- [EXERCISE GOAL]:
Using the text on the kriging estimation model, answer these short questions, numbering your answers 1., 2. and 3.
1. How many indicated data are used for the estimation?
2. Which value is given to radius in the call to geostats.kb2d?
3. What label does the plot's y axis get?

- [EXTRACT TO READ]:

Kriging Estimation Model#

We only estimate in 1D along the section and only use the 3 indicated data

%%capture --no-display     

fig = plt.figure()
grid_spec = gridspec.GridSpec(ncols = 3,nrows=1,width_ratios=[2, 1, 1])

ax0 = fig.add_subplot(grid_spec[0])

estimate, est_var = geostats.kb2d(df,'X','Y','Lithium',tmin,tmax,nx,xmn,xsiz,ny,ymn,ysiz,nxdis=1,nydis=1,
         ndmin=0,ndmax=10,radius=500,ktype=0,skmean=900,vario=vario_truth)
    
ax0.plot(np.arange(1,(nx*xsiz),xsiz),estimate[0],color='red',alpha=0.6,label='Estimate',zorder=1)
ax0.plot(np.arange(1,(nx*xsiz),xsiz),truth,color='black',alpha=0.6,label='Truth',zorder=1)
    
plt.annotate(r'DDH #1',(75,1720),rotation = 90); plt.annotate(r'DDH #2',(475,1720),rotation = 90) 
plt.annotate(r'DDH #3',(875,1720),rotation = 90) 

plt.annotate(r'A',(5,1920),color='red'); plt.annotate(r'A$^\prime$',(980,1920),color='red') 

plt.scatter(500,995,s=20,color='white',edgecolor='black',zorder=10); plt.scatter(100,795,s=20,color='white',edgecolor='black',zorder=10)
plt.scatter(900,945,s=20,color='white',edgecolor='black',zorder=10)

plt.plot([100,100],[0,2000],color='black',ls='--'); plt.plot([900,900],[0,2000],color='black',ls='--')
plt.plot([500,500],[0,2000],color='black',ls='--')
    
plt.legend(loc='lower right')    
    
plt.ylim([0,2000]); plt.xlim([0,1000]) 
gca = plt.gca()
gca.xaxis.set_minor_locator(AutoMinorLocator(10))
gca.yaxis.set_minor_locator(AutoMinorLocator(10))
gca.grid(which='major', color='#DDDDDD', linewidth=0.8); gca.grid(which='minor',color='#EEEEEE', linestyle=':', linewidth=0.5)
plt.xlabel('X (m)'); plt.ylabel('Lithium (ppm)'); plt.title('Lithium Grade Section A - A$^\prime$, Truth, Sample Data and Estimates')

- [GIVEN DATA]:
{"compound": "half-Heusler BiPdGd", "method": "HSEsol", "formation energy per atom [eV/atom]": -1.16}
{"compound": "hexagonal CrSi₂", "experiment": "formation enthalpy = -77.4 kJ/mol (298.15 K)", "method": "HSE06+D3", "formation energy per atom [eV/atom]": -0.29}
{"compound": "α-Ta₂C", "space_group": "P3̄m1", "experiment": "formation enthalpy = -203 kJ/mol, or -0.7013 eV/atom (298 K)", "method": "PBE", "formation energy per atom [eV/atom]": -0.62}
{"compound": "1T-VSe₂", "method": "PBE", "formation energy per atom [eV/atom]": -0.70}
{"compound": "hexagonal CuS", "experiment": "formation enthalpy = -53 kJ/mol (hexagonal)", "method": "LDA", "formation energy per atom [eV/atom]": -0.26}
{"compound": "LiH", "space_group": "Fm-3m", "experiment": "formation enthalpy = -89.3 kJ/mol, or -0.463 eV/atom (rock-salt, 298 K)", "method": "MS2", "formation energy per atom [eV/atom]": -0.52}
{"compound": "TaTl₃S₄", "space_group": "I4̄3m", "method": "HSE06, corrected for spin-orbit coupling", "formation energy per atom [eV/atom]": -0.69}
{"compound": "wurtzite-derived Zn₂PN₃", "method": "HSE06+D3", "formation energy per atom [eV/atom]": -0.55}
{"compound": "MgTe2O5", "space_group": "Pbcn", "method": "RPBE", "formation energy per atom [eV/atom]": -1.33}
{"compound": "rutile OsO₂", "experiment": "formation enthalpy = -295.8 kJ/mol (298.15 K, solid-electrolyte emf with DSC heat capacity)", "method": "HSEsol", "formation energy per atom [eV/atom]": -0.97}
{"compound": "ZnCo2O4", "space_group": "Fd-3m", "method": "HSEsol", "formation energy per atom [eV/atom]": -1.55}
{"compound": "HgSb₄S₈", "space_group": "C2/c", "method": "HSE06, corrected for spin-orbit coupling", "formation energy per atom [eV/atom]": -0.24}
{"compound": "Dy4GaSbS9", "space_group": "Aea2", "method": "HSEsol", "formation energy per atom [eV/atom]": -1.78}
{"compound": "Bi₂Mg₂Ca", "space_group": "P3̄m1", "method": "PBE", "formation energy per atom [eV/atom]": -0.55}
{"compound": "monoclinic GeP", "experiment": "formation enthalpy = -21 kJ/mol (298.15 K)", "method": "HSE06", "remark": "it relaxed far from the starting structure", "formation energy per atom [eV/atom]": -0.03}
{"compound": "UB₄", "space_group": "P4/mbm", "experiment": "formation enthalpy = -245.7 kJ/mol (298 K)", "method": "HSEsol", "formation energy per atom [eV/atom]": -0.62}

bare Mo(110) vs. a-SiO₂ (4.1 OH/nm²), initial uptake of tricarbonyl(trimethylenemethane)ruthenium after the inhibitor ethanol (100 Pa; a layer with a one-molecule gap in each cell wherever it stays), precursor at 10 Pa by transition-state theory on rev-vdW-DF2//r2SCAN+rVV10 (no better than guessing on published processes) (remark: this method missed its lab check on sticking probabilities; first steps on ideal surfaces, not a film's selectivity; one patch of a glass that a learned potential made; the limits are for a further step that takes 1 s or no time; the reference surface relaxed to a lower form; the slab has a lower form; this approach missed its lab check on selectivity; uptake on Mo(110) is rough) → lower bound on log10 of the ratio of uptake rates, Mo(110) to SiO₂, at 250 °C -5.1, lower bound on log10 of the ratio of uptake rates, Mo(110) to SiO₂, at 350 °C -4.3, upper limit of the common logarithm of the uptake rate on Mo(110) divided by that on SiO₂, 250 °C -2.7, upper limit of the common logarithm of the uptake rate on Mo(110) divided by that on SiO₂, 350 °C -0.2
Calculations on TaOs6Ir3 [R3m] with r2SCAN meta-GGA yield a ρ of 21.95 g/cm^3, an energy above the convex hull of competing phases of 68 meV/atom, a cohesive energy Ec of 8.04 eV/atom and a density of states at the Fermi level of 0.38 per eV per atom. Calculations on LaRuC [P4/nmm] (no spin) with DFT (PBE) yield a ρ of 7.09 g/cm^3, a cohesive energy Ec of 6.29 eV/atom and a density of states at the Fermi level of 1.05 per eV per atom. Calculations on Mn4FeIr [P4/mmm] with r2SCAN meta-GGA yield an E_f of -0.20 eV/atom. Calculations on CdGa4As4S [R3m] with r2SCAN meta-GGA yield a ρ of 5.17 g/cm^3, an energy above the convex hull of competing phases of 7 meV/atom and a cohesive energy Ec of 3.20 eV/atom. Calculations on CsRbPb2I6 [Fm-3m] with HSE06 hybrid DFT yield a computed Eg of 1.76 eV. With r2SCAN meta-GGA, we obtain for Ba6Ni5O15 [R32] an average volume per atom of 13.9 Å^3/atom. Calculations on sodium antimonate (NaSbO3) [Im-3] with r2SCAN meta-GGA yield an average volume per atom of 11.4 Å^3/atom. When NaSbO3 (R-3) is measured, the volume is 12.92 Å³/atom (diffraction). With r2SCAN meta-GGA, we obtain for Nd6Mn4P4O7 [P-4m2] an E_f of -2.46 eV/atom. Calculations on RbVO2 [I-42d] with r2SCAN+U yield an E_f of -2.14 eV/atom. Calculations on NaLuMnSc2F12 [P1] with r2SCAN meta-GGA yield an average volume per atom of 11.2 Å^3/atom. Calculations on GdBe2Si2 [I4/mmm] with r2SCAN meta-GGA yield a shear modulus G of 35.6 GPa and a modulus of elasticity of 95 GPa. Calculations on Ba3Hf2GeO9 [P-3m1] with r2SCANh yield a computed minimum direct band gap of 5.70 eV, a computed SOC-corrected band gap of 5.41 eV, a ρ of 8.09 g/cm^3 and an energy above the convex hull of competing phases of 34 meV/atom. With r2SCAN meta-GGA, we obtain for double perovskite BaLaMn2O6 an E_f of -2.82 eV/atom. With DFT (PBE), we obtain for Mn3Pd [Pm-3m] a ρ of 8.30 g/cm^3, an energy above the convex hull of competing phases of 140 meV/atom, a cohesive energy Ec of 3.86 eV/atom and a density of states at the Fermi level of 0.77 per eV per atom. With DFT (PBE), we obtain for Na2AuP [Cmcm] a ρ of 5.15 g/cm^3, an energy above the convex hull of competing phases of -88 meV/atom and a cohesive energy Ec of 2.67 eV/atom. With r2SCAN+U, we obtain for CaCrO2 [P4/mmm] a largest atomic magnetic moment of 2.74 μ_B, a saturation magnetization of 0.00 T and an energy gain of the FM state over the most stable alternative spin configuration of -373 meV per magnetic atom.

- [PROBLEM SOLUTION]:
1. 3
2. 500
3. Lithium (ppm)